1. Domino’s Delivered Better Quality
As Domino’s celebrated its 50th anniversary in 2010, the pizza delivery brand felt it was time to update its outdated image to bring in today’s quality-craving consumers. Since the brand lacks a real restaurant experience, the only real element they could change was the quality of their product.
This led to a campaign called From The Crust Up, which basically bettered every element of their pizzas and led to a major menu makeover. The brand promoted these changes with honest restaurant marketing tactics, such as ads that compared their prior pizza crust to cardboard. While the restaurant’s marketing campaign was somewhat shocking, it showed consumers that Domino’s cared enough about improving both their product and the eating experience to put their good name on the line. The strategy worked wonders and brought Domino’s a real taste of success.
2. A&W Mixed In the Old to Appeal to the Young
A&W focused on their market instead of their menu. To promote their long-standing tradition of quality food and a nostalgic diner experience to Millennials, the restaurant chain looked back to yesteryear and discovered inspiration in Rooty, the A&W mascot from long ago. The company knew that the playful character would appeal to its younger target and evoke a sense of hip nostalgia.
So now Rooty is the focus of their social media marketing strategy, serving as the “spokesbear” for the brand’s Twitter feed and the center of his own alphabet-burping app. Now this cheerful character is bringing more Millennials into A&W for its good food and old-fashioned diner experience.
3. Popeyes Flavored Its Branding with Its Distinction
Realizing that fried-chicken restaurant chains all looked the same to consumers, Popeyes knew they had to leverage their difference to stand out from competitors. The brand had deep roots in Louisiana’s Cajun cooking and culture, which was clearly seen and tasted in their signature spicy fried chicken.

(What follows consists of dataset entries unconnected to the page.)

Simulation summary

crystal & space group & functional & cell volume per atom [Å3/atom] & measured \\
\hline
K3AgS4C4N4 & P2_1/c, #14 & r2SCAN & 21.9 & volume = 21.78 Å³/atom (293 K, diffraction) \\
GeIrO4 & Cmmm, #65 & r2SCAN & 10.1 & - \\
CuIn2AsTe2 & I-4m2 & r2SCAN & 29.7 & - \\
L10 PtCo & - & r2SCAN & 13.3 & volume = 13.34 Å³/atom (diffraction) \\
Nb2LuB4 & Immm, #71 & r2SCAN & 11.2 & - \\
Be13Pa & Fm-3c, #226 & r2SCAN & 9.5 & - \\
Tm3Pt & Pnma & r2SCAN & 26.0 & - \\
CaMoN3 & C2/m & r2SCAN & 13.9 & - \\
FeTiAs & P-62m, #189 & r2SCAN & 13.9 & - \\
Ce2CaN3 & P6_3/mmc, #194 & r2SCAN & 16.1 & - \\
GaHgSbTe & Pmn2_1, #31 & r²SCAN+rVV10 & 31.2 & - \\
AlZn2NaS4 & I-42m, #121 & r²SCAN+rVV10 & 20.8 & - \\
GaInAg2O4 & P-3m1, #164 & r2SCAN & 13.3 & - \\
Al2ZnV & P4/mmm, #123 & r2SCAN & 14.4 & - \\
BiIn2Te3 & Immm & r²SCAN+rVV10 & 31.4 & - \\
Sr4Ir6O19 & I23 & r2SCAN & 13.8 & - \\
Ca2N (dicalcium nitride) & R-3m, #166 & rev-vdW-DF2 & 23.3 & volume = 24.02 Å³/atom (298 K, diffraction) \\
SnPdZr & F-43m, #216 & r2SCAN & 21.4 & volume = 21.05 Å³/atom (diffraction) \\
Ti4GaN2 & Cmcm & r2SCAN & 12.3 & - \\
Sc2N & R-3m, #166 & r2SCAN & 15.9 & - \\
Bi3Ba4LiO11 & Amm2, #38 & r²SCAN+rVV10 & 16.7 & - \\
TcRu3 & P63/mmc & r2SCAN & 13.6 & - \\
InY3N & Pm-3m, #221 & r2SCAN & 22.2 & - \\
SnIn6Mg2 & P-1, #2 & r2SCAN & 25.2 & - \\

Simulation summary

With DFT-PBE, we obtain for ZrSi2N4 (space group Pm) (ε_[010] = -3.6%, uniaxial) a cell volume per atom of 12.1 Å3/atom. With DFT-r2SCAN, we obtain for NbAs (space group I41md) a cell volume per atom of 17.6 Å3/atom. In experiments on it, the volume is 17.39 Å³/atom (diffraction). With DFT-PBEsol, we obtain for CdSnSi2O7 (space group C2) an orientationally averaged effective hole mass (harmonic average) of 1.786 m0. Calculations on rutile nickel fluoride (space group P42/mnm) (ε_biax = -1.6% in the (001) plane) with DFT-r2SCAN yield a magnetic moment of 0.00 Bohr magnetons per atom. With HSEsol, we obtain for YNbO4 (yttrium niobate) (space group P2/c) a computed band gap E_g of 4.90 eV. Experiment gives YNbO4 (monoclinic fergusonite, C2/c) a band gap of 4.55 eV (powder, UV-vis diffuse reflectance). With PBE+D3(BJ), we obtain for SnSSe (space group P-3m1) (ε_biax = +0.5% in the (0001) plane) a cell volume per atom of 24.1 Å3/atom. Calculations on SnSe (space group Fm-3m) (on the lattice of PbSe) with DFT-PBE yield a G_VRH of 25.05 GPa, a modulus of elasticity (Hill average) of 60.49 GPa, a stiffness matrix element C11 of 85.73 GPa, a stiffness matrix element C12 of 8.83 GPa, a stiffness matrix element C44 of 18.67 GPa and a Poisson's ratio (Hill) of 0.207. In the lab, unstrained SnSe (Pnma) shows a Poisson's ratio of 0.37 (ultrasonic pulse echo). In the lab, unstrained SnSe (α, Pnma) shows a shear modulus of 16 GPa and a Young's modulus of 39 GPa. Calculations on cubic CsCdCl3 (space group Pm-3m) with DFT-PBE (remark: without LO-TO splitting) yield a highest phonon wavenumber at q = 0 (without LO–TO splitting) of 204 cm^-1.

{"compound": "CuMg14VO16", "space_group": "Pmmm, orthorhombic", "method": "r2SCAN+U", "mean Bader basin volume (Cu) [Å³]": 9.6, "mean Bader basin volume (Mg) [Å³]": 4.5, "mean Bader basin volume (V) [Å³]": 8.4, "mean Bader basin volume (O) [Å³]": 13.7}
{"compound": "SrMg6Zn6", "space_group": "Immm, orthorhombic", "method": "DFT-r2SCAN", "mean Bader basin volume (Sr) [Å³]": 20.1, "mean Bader basin volume (Mg) [Å³]": 8.6, "mean Bader basin volume (Zn) [Å³]": 28.4}
{"compound": "C9H7Cl2NO", "space_group": "P-1, triclinic", "method": "r2SCAN+rVV10", "mean Bader basin volume (C) [Å³]": 9.6, "mean Bader basin volume (H) [Å³]": 4.8, "mean Bader basin volume (O) [Å³]": 15.1, "mean Bader basin volume (N) [Å³]": 12.7, "mean Bader basin volume (Cl) [Å³]": 31.8}
{"compound": "Ca(N3)2", "space_group": "Fddd, orthorhombic", "method": "DFT-r2SCAN", "mean Bader basin volume (Ca) [Å³]": 12.4, "mean Bader basin volume (N) [Å³]": 13.3}
{"compound": "Pb2Ac2O7", "space_group": "Fd-3m", "method": "DFT-r2SCAN", "mean Bader basin volume (Pb) [Å³]": 14.6, "mean Bader basin volume (Ac) [Å³]": 21.5, "mean Bader basin volume (O) [Å³]": 14.9}
{"compound": "Pd8Cu3", "space_group": "C2/m, monoclinic", "method": "DFT-r2SCAN", "mean Bader basin volume (Pd) [Å³]": 15.2, "mean Bader basin volume (Cu) [Å³]": 11.2}
{"compound": "Ti2Ta3Ge3", "space_group": "P63/mcm, hexagonal", "method": "DFT-r2SCAN", "mean Bader basin volume (Ti) [Å³]": 10.2, "mean Bader basin volume (Ta) [Å³]": 16.8, "mean Bader basin volume (Ge) [Å³]": 19.2}
{"compound": "Sc2NiRh5B2", "space_group": "P4/mbm, tetragonal", "method": "DFT-r2SCAN", "mean Bader basin volume (Sc) [Å³]": 9.7, "mean Bader basin volume (Ni) [Å³]": 11.6, "mean Bader basin volume (Rh) [Å³]": 16.7, "mean Bader basin volume (B) [Å³]": 7.4}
Calculated properties

AgGaGeSe₄ (I4̄, tetragonal), +2.4% strain applied along the [100] axis / HSE06 / calculated lowest direct band-gap energy E_dir 2.222 eV / E_strain 1.496 meV/atom / σ_uniaxial (tensile > 0) 0.779 GPa; vs measured: unstrained Ag0.5Ga0.5Ge0.5Se2 (alloy, I-42d): band gap 1.86 eV
Ba₂AuP (Fm3̄m, cubic) / WC / calculated lowest direct band-gap energy E_dir 0.799 eV
Na2ScSbS4 (P2/m), on the lattice of Na2ScSbSe4 / PBEsol / calculated lowest direct band-gap energy E_dir 1.468 eV
aluminum phosphide (P4₂/mnm, tetragonal), under biaxial strain of +1.5% in the (100) plane, other dimensions fixed / RS-DDH / calculated lowest direct band-gap energy E_dir 2.490 eV; vs measured: unstrained AlP (F-43m): smallest direct gap 3.56 eV (300 K)
LaInS₂ (R3̄m, rhombohedral) / HSE12 / calculated lowest direct band-gap energy E_dir 0.775 eV
In₂GaN₃ (Cmc2₁, orthorhombic) / r2SCAN / calculated lowest direct band-gap energy E_dir 0.503 eV
K₂TeBr₄I₂ (I4/m, tetragonal) / TPSSh / calculated lowest direct band-gap energy E_dir 2.733 eV
calcium orthogermanate (Pbam, orthorhombic) / DD-RSH-CAM / calculated lowest direct band-gap energy E_dir 6.336 eV
ilmenite-type zinc metasilicate (R3̄, rhombohedral) / r2SCANh / calculated lowest direct band-gap energy E_dir 5.901 eV
MgZn₃O₄ (Cmmm, orthorhombic), -2.4% strain applied along the [100] axis / TASK / calculated lowest direct band-gap energy E_dir 2.938 eV; vs measured: MgZn3O4 (alloy, P63mc): band gap 3.83 eV (film, optical absorption)
MgCu₂SiS₄ (I4̄2m, tetragonal), under biaxial strain of +2.25% in the (001) plane, other dimensions fixed / r2SCAN+D3(BJ) / calculated lowest direct band-gap energy E_dir 1.957 eV; vs measured: unstrained MgCu2SiS4 (Pmn21): band gap 3.2 eV (powder, UV/Vis/NIR diffuse reflectance)
ZrSn₂S₂Se₄ (P3m1, trigonal) / r2SCAN+rVV10 / calculated lowest direct band-gap energy E_dir 1.225 eV
Hf₂N₂Se (P6₃/mmc, hexagonal) / LDA / calculated lowest direct band-gap energy E_dir 1.739 eV
Cd4Bi6O13 (Amm2) / HSE06 / calculated lowest direct band-gap energy E_dir 2.814 eV
lanthanum diselenide (Immm, orthorhombic), ε_biax = +0.75% in the (010) plane / r2SCAN0+SOC / calculated lowest direct band-gap energy E_dir 2.949 eV / E_strain 0.910 meV/atom / average of the two in-plane principal stresses (tension taken as positive) 0.648 GPa
lead dioxide (I4/m, tetragonal), -3% strain applied along the [110] axis / HSE06 / calculated lowest direct band-gap energy E_dir 1.659 eV / E_strain 2.411 meV/atom / σ_uniaxial (tensile > 0) -1.346 GPa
Simulation summary

r²SCAN predicts that Sc$_{10}$Sb$_3$Te$_3$ (space group #189) has a DOS at the Fermi level of 0.49 per eV per atom.
HSE predicts that C$_{15}$H$_6$CuN$_7$S (space group #31) has a computed band-gap energy of 1.8 eV.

Their first move was to make their name reflect their heritage and future image, so it was changed from Popeyes Chicken & Biscuits to Popeyes Louisiana Kitchen. Next, they expanded their Louisiana legacy to their interior decor and all of the menu items. This included spotlighting their Zatarain’s-flavored Bonafide Chicken and adding Big Easy staples as sides. All of these changes have resulted in significant sales growth for the fried-chicken chain over the last five years.